Initially there were suspicions that vandalism or even terrorism could have caused the accident in which four people died. But it was later found that metal fatigue had led to the cracking of a rail which derailed all of the train bar the engine and the first two coaches.
The train had been travelling at 115mph, and it was testament to the solidity of the coaches in use that fatalities were limited to people in the restaurant car ripped apart by its impact against an overhead gantry. But the safety engineered into the rolling stock was not, it was found, echoed in the infrastructure. Similar damage was discovered in many other rails on the same site. When investigations widened, it became clear this was a national problem, more disasters waiting to happen. More than 1000 speed restrictions were put in place while work was undertaken to resolve the situation.

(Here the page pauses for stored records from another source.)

Relaxed structures from a DFT study of these cases:
- MoOF4 adsorbed on a full inhibitor layer of aniline (bound by aniline → C6H6N* + ½ H2; 2.0 per nm²) on bare W(110)
- the reaction MoOF4 → MoF4* + O* at a full inhibitor layer of aniline (bound by aniline → C6H6N* + ½ H2; 2.0 per nm²) on bare W(110)
- MoOF4 adsorbed on a full inhibitor layer of aniline (bound by aniline → C6H6N* + ½ H2; 2.0 per nm²), less one molecule per cell, on bare W(110)
- the reaction MoOF4 → MoF4* + O* at a full inhibitor layer of aniline (bound by aniline → C6H6N* + ½ H2; 2.0 per nm²), less one molecule per cell, on bare W(110)

They can include metastable forms and reference structures, such as a clean host or a free molecule. Learned potentials proposed many of the starting structures, and made any amorphous part.

A slab (C18F4H18MoN3OW84), relaxed in r2SCAN+rVV10 with the first 42 atoms held:
129
Lattice="12.9382 0 0 -5.9863 11.47 0 0 0 22.5" pbc="T T F"
W 3.862 0.273 6
W 11.586 0.819 6
W 6.373 1.365 6
W 1.159 1.912 6
W 8.883 2.458 6
W 3.669 3.004 6
W -1.545 3.55 6
W 6.179 4.096 6
W 0.965 4.643 6
W 8.69 5.189 6
W 3.476 5.735 6
W -1.738 6.281 6
W 5.986 6.827 6
W 0.772 7.374 6
W 8.497 7.92 6
W 3.283 8.466 6
W -1.931 9.012 6
W 5.793 9.558 6
W 0.579 10.104 6
W -4.635 10.651 6
W 3.09 11.197 6
W 0 0 8.235
W 7.724 0.546 8.235
W 2.51 1.092 8.235
W 10.235 1.639 8.235
W 5.021 2.185 8.235
W -0.193 2.731 8.235
W 7.531 3.277 8.235
W 2.317 3.823 8.235
W 10.042 4.37 8.235
W 4.828 4.916 8.235
W -0.386 5.462 8.235
W 7.338 6.008 8.235
W 2.124 6.554 8.235
W -3.09 7.101 8.235
W 4.635 7.647 8.235
W -0.579 8.193 8.235
W 7.145 8.739 8.235
W 1.931 9.285 8.235
W -3.283 9.832 8.235
W 4.441 10.378 8.235
W -0.772 10.924 8.235
W 6.351 1.329 10.449
W 8.865 2.469 10.44
W 0.94 4.627 10.446
W 8.692 5.215 10.447
W 8.484 7.954 10.439
W 3.85 0.255 10.521
W 11.591 0.82 10.48
W 1.172 1.906 10.507
W 3.682 3.004 10.498
W -1.567 3.547 10.472
W 6.179 4.085 10.453
W 3.472 5.719 10.469
W -1.713 6.275 10.451
W 5.97 6.814 10.476
W 0.779 7.39 10.461
W 3.325 8.481 10.454
W -1.937 9.017 10.519
W 5.8 9.584 10.485
W 0.572 10.098 10.48
W -4.634 10.665 10.484
W 3.101 11.19 10.493
W 7.497 3.308 12.511
W 7.65 0.584 12.606
W 4.997 2.179 12.638
W -0.43 5.45 12.632
W 7.365 5.982 12.631
W 2.145 6.566 12.565
W -3.102 7.013 12.579
W 4.691 7.609 12.596
W 7.134 8.726 12.584
W 0.028 0.016 12.747
W 2.555 1.049 12.725
W 10.199 1.642 12.664
W -0.193 2.755 12.747
W 2.234 3.925 12.707
W 10.064 4.368 12.72
W -0.509 8.166 12.732
W 2.008 9.231 12.661
W 4.961 4.904 12.814
W -3.284 9.851 12.803
W 4.454 10.451 12.842
W -0.742 10.854 12.779
O 3.083 9.828 14.31
N 3.778 1.846 14.383
N 9.973 3.001 14.404
N -0.596 6.781 14.399
C 8.608 7.071 14.452
C 11.037 2.096 14.646
C 3.787 3.252 14.627
C 2.605 5.417 14.572
C 3.973 6.056 14.601
C -1.884 7.333 14.62
C -4.464 8.558 14.564
F 7.713 0.731 14.678
C -3.023 6.442 14.672
C 10.596 0.694 14.773
C 2.526 3.957 14.814
H 7.752 6.463 14.809
C 0.427 1.456 14.869
C -0.535 2.542 14.899
H 9.142 2.759 14.939
H 4.002 7.113 14.909
Mo 1.248 10.216 14.898
C 5.649 11.146 14.852
C 0.066 0.078 14.985
C 5.04 3.874 14.98
C -2.039 8.733 14.958
H 7.504 8.896 14.961
C -3.321 9.337 15.011
F -0.578 11.164 15.006
H 4.227 1.269 15.092
C 5.102 5.28 15.071
H 10.019 5.468 15.143
H 1.832 5.968 15.115
H 0.089 7.109 15.08
H 1.439 1.681 15.18
H 9.694 0.513 15.349
H 5.869 3.256 15.311
H 5.386 10.194 15.305
H -0.36 3.399 15.542
H 5.946 5.772 15.532
H -1.238 9.225 15.478
H -5.217 10.878 15.453
H 1.83 3.588 15.561
H -3.439 10.208 15.642
F 0.723 8.646 15.864
F 2.047 10.682 16.615

A slab (C18F4H18MoN3OW84), relaxed in r2SCAN+rVV10 with the first 42 atoms held:
129
Lattice="12.9382 0 0 -5.9863 11.47 0 0 0 22.5" pbc="T T F"
W 3.862 0.273 6
W 11.586 0.819 6
W 6.373 1.365 6
W 1.159 1.912 6
W 8.883 2.458 6
W 3.669 3.004 6
W -1.545 3.55 6
W 6.179 4.096 6
W 0.965 4.643 6
W 8.69 5.189 6
W 3.476 5.735 6
W -1.738 6.281 6
W 5.986 6.827 6
W 0.772 7.374 6
W 8.497 7.92 6
W 3.283 8.466 6
W -1.931 9.012 6
W 5.793 9.558 6
W 0.579 10.104 6
W -4.635 10.651 6
W 3.09 11.197 6
W 0 0 8.235
W 7.724 0.546 8.235
W 2.51 1.092 8.235
W 10.235 1.639 8.235
W 5.021 2.185 8.235
W -0.193 2.731 8.235
W 7.531 3.277 8.235
W 2.317 3.823 8.235
W 10.042 4.37 8.235
W 4.828 4.916 8.235
W -0.386 5.462 8.235
W 7.338 6.008 8.235
W 2.124 6.554 8.235
W -3.09 7.101 8.235
W 4.635 7.647 8.235
W -0.579 8.193 8.235
W 7.145 8.739 8.235
W 1.931 9.285 8.235
W -3.283 9.832 8.235
W 4.441 10.378 8.235
W -0.772 10.924 8.235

After the accident at Paddington the previous year and the Southall crash in 1997 public confidence in the system was dented. Hatfield was the final straw for the government, which found a way to replace the private Railtrack with effectively nationalised Network Rail. Some saw the root of the problem as the external tender culture, an idea so brilliant it now permeates the NHS .
With the swiftness for which British justice is famed a court case began over the incident in January 2005. No individuals were found guilty.